If Daimler’s California activities sufficed to allow adjudication of this Argentina-rooted case in California, the same global reach would presumably be available in every other State in which MBUSA’s sales are sizable. Such exorbitant exercises of all-purpose jurisdiction would scarcely permit out-of-state defendants “to structure their primary conduct with some minimum assurance as to where that conduct will and will not render them liable to suit.” … It was therefore error for the Ninth Circuit to conclude that Daimler, even with MBUSA’s contacts attributed to it, was at home in California, and hence subject to suit there on claims by foreign plaintiffs having nothing to do with anything that occurred or had its principal impact in California. … The Ninth Circuit, moreover, paid little heed to the risks to international comity its expansive view of general jurisdiction posed.

Justice Sonia Sotomayor filed a concurring opinion.

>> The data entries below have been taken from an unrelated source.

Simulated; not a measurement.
{"formula": "SrZn4", "space_group": "I4/mmm", "property": "relaxed structure and formation energy", "method": {"name": "r²SCAN", "program": "dft", "known_error": "On alloys and other crystals with few anions or none in our tests, it missed measured formation enthalpies by 0.05 eV per atom and volumes by 1.5% on average. Its competing phases and elements may have used any of our builds. Put on one zero, their energies agreed within 0.13 meV per atom in nine of ten, but about one magnetic run in fifty ended in another state."}, "notes": ["A learned potential took the relaxation's first steps, and DFT finished it. No distortion of lower symmetry was looked for, except any that an order of spins or orbitals brings, so the crystal may be unstable against one.", "The hull is built from a list of measured and predicted phases of these elements, in the same method. Most of those were relaxed by a learned potential and then loosely by DFT, which in a few left the potential's cell as it was.", "The states at the Fermi level are averaged over about 0.1 eV.", "A label such as Zn1 counts that element's sites, in the structure's order.", "The formation energy is relative to fcc Sr (ferromagnetic in r²SCAN, unlike the real metal; the moments lower that metal by about 8 meV per Sr atom) and hcp Zn.", "Our list of phases has no other structure of this formula, so none was compared."], "values": {"formation_energy_eV_per_atom": -0.239, "energy_above_hull_meV_per_atom": 18, "cohesive_energy_eV_per_atom": 1.78, "band_gap_eV": 0.0, "states_at_fermi_level_per_eV_per_atom": 0.48, "unenhanced_sommerfeld_coefficient_mJ_per_K2_per_mol_of_atoms": 1.13, "density_g_per_cm3": 5.79, "volume_Å3_per_atom": 20.04, "magnetic_order": "none", "dimensions_of_bonding": 3, "is_polar": false, "nearest_neighbours_Å": {"Zn–Zn": 2.56, "Sr–Zn": 3.35}, "neighbours": {"Sr": "16 Zn (8 at 3.35 and 8 at 3.42 Å)", "Zn1": "8 Zn (4 at 2.56 and 4 at 3.08 Å) and 4 Sr at 3.42 Å [distorted cuboctahedron]", "Zn2": "5 Zn (4 at 2.56 and 1 at 2.59 Å) and 4 Sr at 3.35 Å"}, "lowest_mixture_of_other_formulas": [{"formula": "SrZn5", "space_group": "Pnma", "share_of_atoms": 0.8, "formation_energy_eV_per_atom": -0.26, "structure_is_from": "the Materials Project"}, {"formula": "SrZn2", "space_group": "Imma", "share_of_atoms": 0.2, "formation_energy_eV_per_atom": -0.246, "structure_is_from": "the Materials Project"}], "energy_above_that_mixture_meV_per_atom": 18}, "structure": {"cell": {"a": 4.36, "c": 10.539}, "sites": [["Sr", "2a", 0, 0, 0], ["Zn", "4d", 0, 0.5, 0.25], ["Zn", "4e", 0, 0, 0.3769]], "relaxed_in": "r²SCAN", "before_relaxation": {"source": "a calculated one from the Open Quantum Materials Database", "space_group": "I4/mmm", "cell": {"a": 4.338, "c": 10.886}, "sites": [["Sr", "2a", 0, 0, 0], ["Zn", "4d", 0, 0.5, 0.25], ["Zn", "4e", 0, 0, 0.3812]]}}, "notes_on_the_results": {"notes": ["The relaxed crystal is itself among the listed phases, one from OQMD.", "No lower state came from starting with parallel spins."]}, "run_times": {"relaxation_and_ground_state": ["The learned potential PET-MAD, first guess at the structure, which DFT may not use (5 atoms): 13 s on 4 vCPUs (AMD EPYC).", "r²SCAN single point, 5 runs (5 atoms): from 6 s (400 k-points, light settings) to 12 s (128 k-points, spin-polarised) on 4 vCPUs (AMD EPYC), summing to 45 s.", "r²SCAN relaxation, 2 runs (5 atoms): 13 s (400 k-points, 6 steps) and 16 s (864 k-points, 4 steps) on 4 vCPUs (AMD EPYC).", "r²SCAN single point with band energies (5 atoms, 512 k-points, bands at 199 k-points): 18 s on 4 vCPUs (AMD EPYC).", "Together these used 7.0 vCPU-minutes."]}}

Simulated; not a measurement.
{"formula": "LiNbFeSi", "space_group": "F-43m", "property": "orbital make-up of the electronic states", "method": {"name": "r²SCAN, with Löwdin's projections of the states", "program": "our DFT code", "known_error": "In our tests on 61 crystals, our DFT code and VASP agreed within 0.05 eV on a centre and 1 point on a share nine times in ten, but another choice of orbitals often changes a share by 10 to 60% of itself, and typically moves a centre by 0.1 eV, or by 0.3 for an early metal's d and 0.7 for a metal's p."}, "notes": ["Our DFT code projects the states on free atoms' orbitals, made orthogonal by Löwdin's method, and our own script averages over energy, so counts and shares are approximate.", "A shell's centre is the mean energy of the middle 80% of its filled states, over all its element's atoms, and its marks are the means around their 10% and 90% points. Its count includes its share of the bonds, so a formally empty shell has one too.", "Energies are from the valence-band top, and states are counted down to −12 eV, or −17 for Nb 4d and Si 3p. A shell may have gaps between its marks, so its centre is a mean and needn't be a level. Weight in a distant band can pull a mark far out, and the centre too.", "The shares of the highest filled and the lowest empty state are means over any states that are degenerate with them. Those within 0.3 eV can differ, since a flatter band nearby can outweigh that state.", "The rest of the states lies in shells that aren't named, such as most elements' outer s, or in no orbital, as between the atoms. Most metals' empty p shells aren't projected on, so their neighbours' counts and shares take in part of that weight.", "The remaining notes are on the crystal's structure and ground state.", "r²SCAN puts the magnetic metals Cr, Fe and Co too low in energy beside many of their compounds, so one that has been made can seem unstable, most of all where that element is among its competing phases.", "In an intermetallic compound, boride, carbide or silicide of a transition metal, the gap in r²SCAN can be too wide as well as too narrow."], "values": {"filled_shells": {"Nb 4d": {"electrons_per_atom": 4.5, "centre_eV": -2.39, "lower_mark_eV": -5.4, "upper_mark_eV": -0.9}, "Fe 3d": {"electrons_per_atom": 7.0, "centre_eV": -1.53, "lower_mark_eV": -3.5, "upper_mark_eV": -0.6}, "Si 3p": {"electrons_per_atom": 3.2, "centre_eV": -3.46, "lower_mark_eV": -5.1, "upper_mark_eV": -1.1}}, "shares_within_0.3_eV_of_the_valence_band_top_percent": {"Fe 3d": 64, "Nb 4d": 18, "Si 3p": 9, "the rest": 9}, "shares_within_0.3_eV_of_the_conduction_band_bottom_percent": {"Nb 4d": 89, "Fe 3d": 5, "Si 3p": 3, "the rest": 4}, "shares_of_the_highest_filled_state_percent": {"Fe 3d": 67, "Nb 4d": 17, "Si 3p": 7, "the rest": 9}, "shares_of_the_lowest_empty_state_percent": {"Nb 4d": 98, "the rest": 2}}, "structure": {"cell": {"a": 5.789}, "sites": [["Li", "4a", 0, 0, 0], ["Nb", "4c", 0.25, 0.25, 0.25], ["Fe", "4b", 0.5, 0.5, 0.5], ["Si", "4d", 0.75, 0.75, 0.75]], "relaxed_in": "r²SCAN", "starting_structure": "a calculated one from the Open Quantum Materials Database"}, "ground_state": {"method": "r²SCAN", "program": "our DFT code", "energy_above_hull_meV_per_atom": 97, "magnetic_order": "none"}, "run_times": {"this_property": ["Our DFT code, r²SCAN single point with density of states (4 atoms, 9×9×9 k-mesh, 17×17×17 k-mesh for the density of states): 23 s on 4 vCPUs (Intel Xeon)."]}}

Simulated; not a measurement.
{"formula": "Hf2GaAl3", "space_group": "R-3m", "property": "Bader charges", "method": {"name": "r²SCAN, with Bader's analysis of the density", "program": "our DFT code", "known_error": "In our tests on over 100 crystals, our DFT code's and VASP's mean charges of an element differed by 0.01 e in the median, and by about 0.3 e at most, in perchlorates, where our DFT code's match a calculation with all the electrons."}, "notes": ["A Bader charge is not an oxidation state: in a salt it's usually smaller, and in an alloy it also counts how the atoms share the space.", "Our own script averages the atoms' charges, and gives any maximum of the density on a bond between two like atoms of a non-metal or metalloid to those atoms.", "Electrons between the atoms, as in an electride, count as an atom's unless the density has a maximum there.", "The values leave out spin–orbit coupling."], "structure": {"cell": {"a": 5.25, "c": 12.732}, "sites": [["Hf", "6c", 0, 0, 0.3763], ["Ga", "3a", 0, 0, 0], ["Al", "9d", 0.5, 0, 0.5]], "relaxed_in": "r²SCAN", "starting_structure": "a calculated one from the Alexandria database"}, "values": {"mean_charges_e": {"Hf": 0.88, "Ga": -1.85, "Al": 0.03}, "mean_basin_volumes_Å3": {"Hf": 17.4, "Ga": 22.4, "Al": 14.7}}, "ground_state": {"method": "r²SCAN", "program": "our DFT code", "energy_above_hull_meV_per_atom": 8, "magnetic_order": "none"}, "run_times": {"this_property": ["Our DFT code, r²SCAN single point with Bader charges (6 atoms, 1,024 k-points): 20 s on 4 vCPUs (AMD EPYC)."]}}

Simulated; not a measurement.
{"formula": "Eu2Mg(BO3)2", "space_group": "C2/m", "property": "band gap", "method": {"name": "HSE06, without phonons or spin–orbit coupling", "program": "our DFT code", "known_error": "In our tests on three rock-salt chalcogenides of divalent europium, HSE06's gap was 1 to 1.5 eV narrower than the measured one, and we have no test on its other compounds."}, "notes": ["The least direct gap is taken within one spin.", "With divalent europium this gap depends on the code: VASP's is usually about 0.3 eV narrower than our DFT code's.", "HSE06 with spin–orbit coupling isn't set up here for magnets.", "Coordinates of k are in the reciprocal axes of the conventional cell.", "The remaining notes are on the crystal's structure and ground state.", "r²SCAN can make the volume of a compound of divalent Eu 5% too small.", "r²SCAN puts europium's filled 4f states too high, so the real gap may be much wider than r²SCAN's.", "r²SCAN can choose the wrong magnetic order, or give one to a crystal that really has none."], "caution": "The crystal's structure or ground state is in some doubt; see the notes after the results.", "values": {"band_gap_eV": 2.65, "gap_type": "indirect, but nearly direct", "valence_top_at": "zone-boundary point k = (0, 0, 0.5)", "conduction_bottom_at": "Γ", "least_direct_gap_eV": 2.66, "least_direct_gap_at": "Γ", "band_gap_with_spin_orbit_eV": null}, "structure": {"cell": {"a": 9.037, "b": 5.139, "c": 6.088, "beta": 118.91}, "sites": [["Eu", "4i", 0.2082, 0, 0.6798], ["Mg", "2a", 0, 0, 0], ["B", "4i", 0.4368, 0, 0.2342], ["O", "4i", 0.2676, 0, 0.1612], ["O", "8j", 0.0243, 0.2686, 0.2689]], "relaxed_in": "r²SCAN", "starting_structure": "a calculated one, made by putting other elements into a structure from the Materials Project or the Crystallography Open Database and relaxing it with the learned potential PET-OMat"}, "ground_state": {"method": "r²SCAN", "program": "our DFT code", "energy_above_hull_meV_per_atom": 0, "band_gap_eV": 0.6, "magnetic_order": "ferromagnetic"}, "notes_on_the_results": {"notes": ["Both edges belong to the majority spin.", "The remaining notes are on the crystal's structure and ground state.", "Learned potentials relaxed some other structures of this formula and put them higher, and DFT didn't calculate them, so one may still be lower.", "Going by its formulas, the lowest mixture of competing phases holds more trivalent Eu than the crystal does. r²SCAN binds that ion too weakly, and so puts the crystal too low against that mixture."]}, "run_times": {"this_property": ["Our DFT code, HSE06 single point with band energies (11 atoms, 60 k-points, bands at 4 k-points, spin-polarised): 13 s on 16 vCPUs (AMD EPYC)."]}}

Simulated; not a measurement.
{"formula": "Cr6RuSi", "space_group": "Pm-3", "property": "Bader charges", "method": {"name": "r²SCAN, with Bader's analysis of the density", "program": "our DFT code", "known_error": "In our tests on over 100 crystals, our DFT code's and VASP's mean charges of an element differed by 0.01 e in the median, and by about 0.3 e at most, in perchlorates, where our DFT code's match a calculation with all the electrons."}, "notes": ["A Bader charge is not an oxidation state: in a salt it's usually smaller, and in an alloy it also counts how the atoms share the space.", "Our own script averages the atoms' charges, and gives any maximum of the density on a bond between two like atoms of a non-metal or metalloid to those atoms.", "Electrons between the atoms, as in an electride, count as an atom's unless the density has a maximum there.", "The remaining notes are on the crystal's structure and ground state.", "r²SCAN puts the magnetic metals Cr, Fe and Co too low in energy beside many of their compounds, so one that has been made can seem unstable, most of all where that element is among its competing phases.", "r²SCAN can give a metal moments that are too large, or that the real one lacks, and can choose the wrong order."], "caution": "The crystal's structure or ground state is in some doubt; see the notes after the results.", "structure": {"cell": {"a": 4.648}, "sites": [["Cr", "6f", 0.2579, 0, 0.5], ["Ru", "1a", 0, 0, 0], ["Si", "1b", 0.5, 0.5, 0.5]], "relaxed_in": "r²SCAN", "starting_structure": "a calculated one, made by putting other elements into a structure from the Materials Project or the Crystallography Open Database and relaxing it with the learned potential PET-OMat"}, "values": {"mean_charges_e": {"Cr": 0.4, "Ru": -1.42, "Si": -1.0}, "mean_basin_volumes_Å3": {"Cr": 11.1, "Ru": 18.2, "Si": 15.8}}, "ground_state": {"method": "r²SCAN", "program": "our DFT code", "energy_above_hull_meV_per_atom": 209, "magnetic_order": "antiferromagnetic"}, "notes_on_the_results": {"notes": ["The remaining notes are on the crystal's structure and ground state.", "In its magnetic order, a distortion strains the crystal by up to 0.5% and shifts atoms by up to 0.03 Å, which is averaged out in the structure that is given."]}, "run_times": {"this_property": ["Our DFT code, r²SCAN single point with Bader charges (8 atoms, 864 k-points, spin-polarised): 58 s on 16 vCPUs (AMD EPYC)."]}}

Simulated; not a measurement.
{"formula": "BaZnOS", "space_group": "Cmcm", "property": "an insulator's quasiparticle gap, as photoemission measures it", "method": {"name": "G₀W₀, starting from the crystal as relaxed in r²SCAN", "program": "dft", "settings": {"start": "HSE06"}, "as_run": ["G₀W₀ from HSE06, by the DFT code, on the structure that r²SCAN relaxed in the DFT code, with the screening's full dependence on frequency and without spin–orbit coupling or phonons."], "by_quantity": ["band gap, least direct gap: G₀W₀ from HSE06"], "in_general": "One step of many-body perturbation theory corrects a starting functional's band edges for screened exchange and correlation. Excitons, phonons and spin–orbit coupling, which usually lower absorption edges, are left out. Started from r²SCAN it averaged 0.1 eV above 24 simple solids' measured gaps, and started from HSE06 0.3, scattering by 0.2. From r²SCAN, shallow filled d levels left gaps too narrow, by 1.4 eV in CuCl and 0.5 in ZnO, probably partly because our basis is incomplete. The DFT code calculates the quasiparticle levels. Our own scripts extrapolate them in plane waves and k-points, interpolate the corrections onto the crystal's denser bands, and for heavy atoms may estimate spin–orbit coupling from its effect in r²SCAN."}, "notes": ["G₀W₀ from HSE06, by the DFT code, on the structure that r²SCAN relaxed in the DFT code, with the screening's full dependence on frequency and without spin–orbit coupling or phonons."], "structure": {"cell": {"a": 3.954, "b": 12.904, "c": 6.124}, "sites": [["Ba", "4c", 0, 0.3926, 0.25], ["Zn", "4c", 0, 0.0971, 0.25], ["O", "4a", 0, 0, 0], ["S", "4c", 0, 0.6918, 0.25]], "relaxed_in": "r²SCAN", "starting_structure": "a measured one from the Crystallography Open Database"}, "values": {"band_gap_by_G₀W₀_from_HSE06_in_eV": 4.3, "least_direct_gap_by_G₀W₀_from_HSE06_in_eV": 4.52, "excess_of_the_least_direct_gap_over_the_band_gap_by_G₀W₀_from_HSE06_in_eV": 0.22}, "notes_on_the_results": {"notes": ["Band gap by G₀W₀: 4.30 eV, indirect, from Γ to the zone-boundary point k = (0, 1, 0). The least direct gap is 4.52 eV, at Γ. Here k is in the reciprocal axes of the conventional cell.", "In HSE06, G₀W₀'s two edge states lie 3.41 eV apart. With bare exact exchange in place of HSE06's exchange and correlation they would lie 10.2 eV apart, so screening takes back 5.9 eV. The quasiparticles' weights Z are 0.80 at the top and 0.84 at the bottom.", "Convergence: 36 k-points, with the screening and the empty bands cut off at 100 eV, give an unconverged 3.97 eV. Extrapolating the mesh, from 12 and 36 points, changes that by +0.01 eV. Extrapolating the basis, by runs with harder PAW files and cutoffs of up to 260 eV on a coarser mesh, from r²SCAN, and by a remainder that is fitted to higher cutoffs in small cells, changes it by +0.32 eV. The numerical error is about ±0.08 eV, mostly from the basis."], "on_the_method": {"caveats": ["The numerical error is about ±0.08 eV, mostly from the basis."], "uncertainty_of_the_calculation": {"band gap": "0.08 eV"}}}, "run_times": {"this_calculation": ["G₀W₀@HSE06 quasiparticle energies with their ground state, 2 runs (8 atoms, 389 bands, 100 eV screening cutoff): 40 s (12 k-points) and 77 s (36 k-points) on 4 vCPUs (Intel Xeon).", "G₀W₀@r²SCAN quasiparticle energies with their ground state, 3 runs (8 atoms, 6 k-points): from 12 s (389 bands, 100 eV screening cutoff) to 39 s (794 bands, 165 eV screening cutoff) on 4 vCPUs (Intel Xeon), summing to 70 s.", "G₀W₀@r²SCAN quasiparticle energies with their ground state (8 atoms, 6 k-points, 1,529 bands, 260 eV screening cutoff): 23 s on 16 vCPUs (AMD EPYC).", "r²SCAN single point with band energies (8 atoms, 60 k-points, bands at 11 k-points): 10 s on 4 vCPUs (Intel Xeon).", "r²SCAN+SOC single point with band energies (8 atoms, 60 k-points, with a search for the band edges over many further k-points): 8 s on 16 vCPUs (AMD EPYC).", "Together these used 21 vCPU-minutes."]}}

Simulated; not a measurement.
{"formula": "MgNi6ZnN2", "space_group": "Fm-3m", "property": "orbital make-up of the electronic states", "method": {"name": "r²SCAN, with Löwdin's projections of the states", "program": "our DFT code", "known_error": "In our tests on 61 crystals, our DFT code and VASP agreed within 0.05 eV on a centre and 1 point on a share nine times in ten, but another choice of orbitals often changes a share by 10 to 60% of itself, and typically moves a centre by 0.1 eV, or by 0.3 for an early metal's d and 0.7 for a metal's p."}, "notes": ["Our DFT code projects the states on free atoms' orbitals, made orthogonal by Löwdin's method, and our own script averages over energy, so counts and shares are approximate.", "A shell's centre is the mean energy of the middle 80% of its filled states, over all its element's atoms, and its marks are the means around their 10% and 90% points. Its count includes its share of the bonds, so a formally empty shell has one too.", "What a shell has below the lowest energy that is counted, as in the 2s bands of N, O and F, is left out, so its count can be short.", "In our tests against measurement (in arXiv:1505.05245 and arXiv:2007.11150), r²SCAN put the d states of Zn and Cd 1.6 to 3.2 eV too high.", "Energies are from the Fermi level, and states are counted down to −12 eV, or −17 for Zn 3d. A shell may have gaps between its marks, so its centre is a mean and needn't be a level. Weight in a distant band can pull a mark far out, and the centre too.", "Densities of states are of both spins, and are converged to about 5%, except beside narrow peaks and in dips. Those at the Fermi level are averaged over about 0.1 eV, so beside a steep edge they take in its tail.", "The rest of the states lies in shells that aren't named, such as most elements' outer s, or in no orbital, as between the atoms. Most metals' empty p shells aren't projected on, so their neighbours' counts and shares take in part of that weight."], "values": {"filled_shells": {"Ni 3d": {"electrons_per_atom": 8.8, "centre_eV": -1.95, "lower_mark_eV": -4.3, "upper_mark_eV": -0.6}, "Zn 3d": {"electrons_per_atom": 10.0, "centre_eV": -7.34, "lower_mark_eV": -7.6, "upper_mark_eV": -7.0}, "N 2p": {"electrons_per_atom": 4.4, "centre_eV": -6.84, "lower_mark_eV": -8.3, "upper_mark_eV": -3.1}}, "states_at_the_fermi_level_per_eV_per_atom": 0.52, "mean_states_per_eV_per_atom_in_ranges_from_the_fermi_level": {"−1.5 to 0 eV": 1.43, "−0.3 to 0 eV": 0.99, "0 to 0.3 eV": 0.47, "0 to 1.5 eV": 0.24}, "shares_at_the_fermi_level_percent": {"Ni 3d": 74, "N 2p": 16, "the rest": 10}, "states_at_the_fermi_level_per_eV_per_atom_of_its_element": {"Ni 3d": 0.64, "Zn 3d": 0.004, "N 2p": 0.42}}, "structure": {"cell": {"a": 7.5}, "sites": [["Mg", "4a", 0, 0, 0], ["Ni", "24d", 0, 0.25, 0.25], ["Zn", "4b", 0.5, 0.5, 0.5], ["N", "8c", 0.25, 0.25, 0.25]], "relaxed_in": "r²SCAN", "starting_structure": "a calculated one, made by putting other elements into a structure from the Materials Project or the Crystallography Open Database and relaxing it with the learned potential PET-OMat"}, "ground_state": {"method": "r²SCAN", "program": "our DFT code", "energy_above_hull_meV_per_atom": 58, "magnetic_order": "none"}, "notes_on_the_results": {"notes": ["Within 1.5 eV of the Fermi level the density of states, per eV and atom and averaged over about 0.1 eV, is highest (2.34) at −1.10 eV. It stays above half of that from −2.43 to −0.68 eV, which reaches beyond those 1.5 eV. Within 1.5 eV of the Fermi level it is lowest (0.13) at +0.75 eV."]}, "run_times": {"this_property": ["Our DFT code, r²SCAN single point with density of states (10 atoms, 8×8×8 k-mesh, 15×15×15 k-mesh for the density of states): 25 s on 4 vCPUs (AMD EPYC)."]}}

The Supreme Court heard oral arguments [JURIST report] in the case in October. In general, there was a sense among academics and legal scholars [SCOTUSblog report] that the Ninth Circuit ruling may have gone too far in granting jurisdiction in the case. Nevertheless, uncertainty surrounding the case persisted because scholars recognized [JURIST op-ed] the Supreme Court had not yet developed a principled rationale for general personal jurisdiction in prior case law and questions remained following the Goodyear v. Brown [JURIST report] decision in 2011.